Wednesday, August 4, 2010

Part of embracing my age simply has to involve losing weight. I am currently about 30 pounds heavier than I was before I had kids. Which isn't too bad, all things considered. The fact that I've been working on losing weight for 15 years and just keep losing and regaining the same 15 pounds is the frustrating part. Ideally, I want to lose 25 and keep it off for the rest of my life. Is that unreasonable? I wonder what 120 pounds would look like on my 40 year old body. My birthday gift to self is making some changes--not just the kind that get you to a goal, but the kind that you can maintain even after the goal is achieved. I have accepted the fact that for now, even a taste or a lick of a sweet would be a dangerous thing. I realize that I am an all or nothing sort and even a taste can set me off on a junk food binge. For now at least, no desserts will pass my lips. I will avoid any foods with added sugar, white flour, corn starch, etc. Artificial colors, flavors, textures and preservatives simply don't belong in my body. I wasn't designed to process it. As I age, it becomes even harder. Last week my legs were so puffy, you'd think I was 8 months pregnant. (Fortunately, my belly wasn't quite puffy enough to actually mistake me for 8 months pregnant!) So, after 7 days without refined sugar and lots of peeing, my legs are beginning to look like my legs again. Each day that passes makes it that much easier to pass up the sweets. I love fruit and the cukes, zucchinis and tomatoes that are beginning to ripen in my garden. These will be my treat. Just because I want to change my habits doesn't mean I have to stop loving food. I just need to learn to love the right foods and recognize that I love the way I feel when I eat properly. Healthy food can still be sensuous!

Wednesday, July 28, 2010

Significant Day

I turned 40 yesterday. 40 is the age that always sounded old when I was younger. I remember when my mom turned 40. 40....40....40.....Obviously I'm having a hard time with this one. When I turned 30 I was excited. There is something sophisticated about 30. When I turned 31 I decided that I would be "30ish" for as long as I could pull it off. No matter what anyone says, I can't pull off "30ish" any more. It feels too much like a lie. I am 40. I can't call it anything else. Why does that sound so ugly to me? It is just a number. What does it mean anyway? Who cares? For whatever reason, I do. My adorable husband, who incidently has become quite a romantic, reminded me that he has now known me and loved me for more of my life than not. I was 19 when we met and 20 when we married. We celebrate our 20th anniversary next week.
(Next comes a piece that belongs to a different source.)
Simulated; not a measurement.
{"material": "Mg on AlN(10-10)", "family": "contacts to nitride semiconductors", "design": {"semiconductor": "AlN", "face": "(10-10)", "contact": "Mg"}, "name": "Mg on AlN(10-10)", "semiconductor": "AlN", "semiconductor_face": "(10-10)", "contact": "Mg", "contact_structure": "hcp", "contact_space_group": "P6_3/mmc", "spin": "none, so any magnetic order is left out", "terminating_element": null, "segregated_element": null, "method": "Periodic cells of alternating semiconductor and contact, each with two interfaces and its own orientation of the contact, which takes the strain. The learned potential PET-MAD chose each cell's endings and arrangement. Our DFT code then relaxed all but the semiconductor's middle in r²SCAN (PAW, 480 eV). A barrier joins r²SCAN's Fermi level to the bulk's HSE06 band edges through the electrostatic potential in that middle, with spin–orbit coupling in the valence edge. It and the interface energy are means of the cell's two interfaces. The interface energy is against the bulk semiconductor and the strained contact, whose strain energy is the learned potential's, at the chemical potentials given, which are in the middle of any range that is left free, and against the pure element for any added atoms. That with no reservoir has each cell at the potentials that favour it least, of those that the two crystals allow. A relaxation has settled once its forces are under 0.12 eV/Å and the next step promises under 0.03 eV, or once they are under 0.35 eV/Å and two steps have gained under 0.03 eV.", "check_against_measurements": {"summary": "This method failed its comparison with measurements on such contacts. Against published electron barriers of 13 contacts on GaN and AlN, it was 1.16 eV off (root mean square), though studies of n-type and p-type layers differ by more than that among themselves. Within one study, the difference between two contacts was 1.00 eV off, which is worse than the 0.42 eV of predicting none. AlGaN₂, BN, most compounds and interface energies are unchecked. That comparison came before the search was made to favour stoichiometric faces, and a rerun of most of its cases was still worse than predicting none. The calculated gaps of GaN and AlN are 3.15 and 5.61 eV, against a measured 3.43 (Liu et al., MRS Proceedings) and 6.02 (Physical Review B 82, 075208, 2010). So these values are this method's, and aren't known to be a real contact's.", "properties": {}}, "notes": ["with one cell, the barrier is that of the arrangement found, and another search could give a different one", "every interface is clean and at 0 K; the search lets the outer 3 to 4 Å of each crystal mix, which for a reactive metal can take up most or all of the contact, as that may be only 11 Å thick", "the search is short and can miss the lowest arrangement, and the barriers have no image lowering or band bending", "the k-mesh is shifted to leave out the zone's centre, so states at a band's very edge aren't sampled; a negative barrier means that the Fermi level lies in the band, and its size is rough", "VASP supplied the band edges' small steps from the k-mesh to the true extrema, and the spin–orbit shift", "in choosing the cells, any more or less N than a stoichiometric face has was priced at whichever end of the semiconductor's range of chemical potentials favours it least"], "electron_barrier_eV": 2.77, "hole_barrier_eV": 2.84, "hse06_band_gap_eV": 5.61, "interface_energy_J_per_m2": 1.2, "interface_energy_with_no_reservoir_J_per_m2": 1.2, "values_are": "means over the cells", "cells_without_a_result": 0, "barrier_standard_error_eV": 0.27, "barrier_standard_error_is": "from the 0.27 eV by which such a contact's cells usually scatter", "chemical_potentials_against_the_elements_eV": {"Al": -1.63, "N": -1.63, "Mg": 0.0}, "cells": [{"contact_face": "(10-10)", "contact_strains_percent": [-2.4, -3.5], "area_angstrom2": 30.9, "formula": "Al36Mg20N36", "electron_barrier_eV": 2.77, "hole_barrier_eV": 2.84, "interface_energy_J_per_m2": 1.2, "k_mesh": [6, 6, 1], "largest_force_eV_per_angstrom": 0.083, "relaxation_settled": true, "thickest_mixed_layer_angstrom": 0.0, "contact_atoms": 20, "contact_atoms_over_3.6_angstrom_from_the_semiconductors": 12, "structure_from_the_learned_potential": {"lattice_angstrom": [[3.106, 4.974, 0.0], [-3.106, 4.974, 0.0], [0.013, 0.01, 38.453]], "species": ["Mg", "Mg", "Mg", "Mg", "Mg", "Mg", "Al", "Al", "N", "N", "N", "N", "Al", "Al", "Al", "Al", "N", "N", "N", "N", "Al", "Al", "Al", "N", "Al", "N", "Al", "N", "Al", "N", "Al", "N", "Al", "N", "Al", "N", "Al", "N", "Al", "N", "Al", "N", "Al", "N", "Al", "N", "Al", "N", "Al", "N", "Al", "N", "Al", "N", "Al", "N", "Al", "N", "Al", "N", "Al", "N", "Al", "Al", "N", "N", "N", "N", "Al", "Al", "Al", "Al", "N", "N", "N", "N", "Al", "Al", "Mg", "Mg", "Mg", "Mg", "Mg", "Mg", "Mg", "Mg", "Mg", "Mg", "Mg", "Mg", "Mg", "Mg"], "cartesian_positions_angstrom": [[1.546, 2.772, -15.903], [-1.56, 2.772, -15.903], [1.542, 5.236, -14.092], [-1.564, 5.236, -14.092], [-0.008, 7.674, -13.15], [-0.008, 2.7, -13.15], [-0.002, 4.945, -11.171], [-0.002, 9.918, -11.171], [-0.001, 8.067, -11.161], [-0.001, 3.093, -11.161], [1.551, 5.581, -10.338], [-1.555, 5.581, -10.338], [-1.554, 7.476, -10.31], [1.552, 7.476, -10.31], [1.552, 4.974, -8.501], [-1.554, 4.974, -8.501], [1.552, 3.081, -8.518], [-1.554, 3.081, -8.518], [-0.001, 5.572, -7.63], [-0.001, 0.598, -7.63], [-0.0, 2.498, -7.616], [-0.0, 7.471, -7.616], [0.0, 4.986, -5.819], [-0.0, 3.088, -5.832], [0.0, 0.012, -5.819], [-0.0, 8.062, -5.832], [-1.553, 2.501, -4.931], [1.553, 5.576, -4.931], [1.553, 2.501, -4.931], [-1.553, 5.576, -4.931], [1.553, 4.988, -3.138], [1.553, 3.089, -3.138], [-1.553, 4.988, -3.138], [-1.553, 3.089, -3.138], [0.0, 2.501, -2.242], [0.0, 0.602, -2.242], [0.0, 7.475, -2.242], [0.0, 5.576, -2.242], [0.0, 0.014, -0.448], [0.0, 8.062, -0.448], [0.0, 4.988, -0.448], [0.0, 3.089, -0.448], [1.553, 2.501, 0.448], [-1.553, 5.576, 0.448], [-1.553, 2.501, 0.448], [1.553, 5.576, 0.448], [-1.553, 4.988, 2.242], [-1.553, 3.089, 2.242], [1.553, 4.988, 2.242], [1.553, 3.089, 2.242], [0.0, 7.475, 3.138], [0.0, 5.576, 3.138], [0.0, 2.501, 3.138], [0.0, 0.602, 3.138], [0.0, 4.988, 4.931], [0.0, 3.089, 4.931], [0.0, 0.014, 4.931], [0.0, 8.062, 4.931], [-1.553, 2.5, 5.819], [1.553, 5.576, 5.832], [1.553, 2.5, 5.819], [-1.553, 5.576, 5.832], [1.554, 4.986, 7.616], [-1.552, 4.986, 7.616], [1.554, 3.087, 7.63], [-1.552, 3.087, 7.63], [0.001, 0.597, 8.518], [0.001, 5.57, 8.518], [0.001, 2.49, 8.502], [0.001, 7.464, 8.502], [0.002, 9.965, 10.31], [0.002, 4.992, 10.31], [0.002, 3.096, 10.336], [0.002, 8.07, 10.336], [1.554, 5.584, 11.161], [-1.552, 5.584, 11.161], [1.553, 7.436, 11.172], [-1.552, 7.436, 11.172], [1.557, 5.195, 13.148], [-1.549, 5.195, 13.148], [-0.003, 7.732, 14.088], [-0.003, 2.758, 14.088], [0.009, 5.266, 15.894], [0.009, 0.292, 15.894], [1.558, 2.786, 16.898], [-1.548, 2.786, 16.898], [-1.546, 5.276, 18.72], [1.56, 5.276, 18.72], [0.006, 2.79, 19.724], [0.006, 7.763, 19.724], [0.005, 0.3, 21.545], [0.005, 5.273, 21.545]]}, "structure_relaxed_in_r2scan": {"lattice_angstrom": [[3.106, 4.974, 0.0], [-3.106, 4.974, 0.0], [0.008, 0.008, 38.366]], "species": ["Mg", "Mg", "Mg", "Mg", "Mg", "Mg", "Al", "Al", "N", "N", "N", "N", "Al", "Al", "Al", "Al", "N", "N", "N", "N", "Al", "Al", "Al", "N", "Al", "N", "Al", "N", "Al", "N", "Al", "N", "Al", "N", "Al", "N", "Al", "N", "Al", "N", "Al", "N", "Al", "N", "Al", "N", "Al", "N", "Al", "N", "Al", "N", "Al", "N", "Al", "N", "Al", "N", "Al", "N", "Al", "N", "Al", "Al", "N", "N", "N", "N", "Al", "Al", "Al", "Al", "N", "N", "N", "N", "Al", "Al", "Mg", "Mg", "Mg", "Mg", "Mg", "Mg", "Mg", "Mg", "Mg", "Mg", "Mg", "Mg", "Mg", "Mg"], "cartesian_positions_angstrom": [[1.55, 2.768, -15.869], [-1.556, 2.768, -15.869], [1.55, 5.238, -14.082], [-1.556, 5.238, -14.082], [-0.002, 7.677, -13.146], [-0.002, 2.704, -13.146], [-0.001, 4.967, -11.196], [-0.001, 9.941, -11.196], [-0.001, 8.085, -11.15], [-0.001, 3.111, -11.15], [1.552, 5.592, -10.328], [-1.554, 5.592, -10.328], [-1.554, 7.49, -10.316], [1.552, 7.49, -10.316], [1.552, 4.984, -8.52], [-1.553, 4.984, -8.52], [1.552, 3.091, -8.507], [-1.553, 3.091, -8.507], [-0.0, 5.577, -7.627], [-0.0, 0.604, -7.627], [-0.0, 2.504, -7.622], [-0.0, 7.478, -7.622], [-0.0, 4.987, -5.831], [-0.0, 3.089, -5.825], [-0.0, 0.014, -5.831], [-0.0, 8.062, -5.825], [-1.553, 2.501, -4.931], [1.553, 5.576, -4.931], [1.553, 2.501, -4.931], [-1.553, 5.576, -4.931], [1.553, 4.988, -3.138], [1.553, 3.089, -3.138], [-1.553, 4.988, -3.138], [-1.553, 3.089, -3.138], [0.0, 2.501, -2.242], [0.0, 0.602, -2.242], [0.0, 7.475, -2.242], [0.0, 5.576, -2.242], [0.0, 0.014, -0.448], [0.0, 8.062, -0.448], [0.0, 4.988, -0.448], [0.0, 3.089, -0.448], [1.553, 2.501, 0.448], [-1.553, 5.576, 0.448], [-1.553, 2.501, 0.448], [1.553, 5.576, 0.448], [-1.553, 4.988, 2.242], [-1.553, 3.089, 2.242], [1.553, 4.988, 2.242], [1.553, 3.089, 2.242], [0.0, 7.475, 3.138], [0.0, 5.576, 3.138], [0.0, 2.501, 3.138], [0.0, 0.602, 3.138], [0.0, 4.988, 4.931], [0.0, 3.089, 4.931], [0.0, 0.014, 4.931], [0.0, 8.062, 4.931], [-1.553, 2.5, 5.831], [1.553, 5.575, 5.826], [1.553, 2.5, 5.831], [-1.553, 5.575, 5.826], [1.553, 4.99, 7.623], [-1.553, 4.99, 7.623], [1.553, 3.089, 7.628], [-1.553, 3.089, 7.628], [0.0, 0.602, 8.509], [0.0, 5.576, 8.509], [0.0, 2.496, 8.521], [0.0, 7.47, 8.521], [0.0, 9.975, 10.319], [0.0, 5.001, 10.319], [0.0, 3.104, 10.33], [0.0, 8.077, 10.33], [1.553, 5.596, 11.153], [-1.552, 5.596, 11.153], [1.553, 7.452, 11.199], [-1.552, 7.452, 11.199], [1.554, 5.193, 13.15], [-1.552, 5.193, 13.15], [0.001, 7.727, 14.088], [0.001, 2.754, 14.088], [0.003, 5.259, 15.875], [0.003, 0.286, 15.875], [1.556, 2.778, 16.887], [-1.55, 2.778, 16.887], [-1.549, 5.267, 18.692], [1.557, 5.267, 18.692], [0.004, 2.781, 19.682], [0.004, 7.754, 19.682], [0.005, 0.294, 21.488], [0.005, 5.267, 21.488]]}}], "run_times": ["structure search with the learned potential PET-MAD (92 atoms): 372 s on 16 vCPUs (AMD EPYC).", "r²SCAN relaxation in our DFT code (92 atoms): 208 s on 16 vCPUs (AMD EPYC).", "r²SCAN single point in our DFT code (92 atoms): 145 s on 16 vCPUs (AMD EPYC)."]}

For him, yesterday was significant in a really good way and from that perspective I'd have to agree and also add that I am a very blessed woman to have him! In fact, my life is exactly everything I ever wanted. I have four beautiful, bright, healthy, fun daughters. I have a lovely home where I am able to raise them and a husband who works hard so I can be home with our children. He has a good job with job security. I have faith, friends and family. I am living the dream. I really need to get over my obsession with a number. My sister in law told me to embrace 40. I guess that is what this silly blog that no one will ever read is all about. Like it or not--I will embrace 40.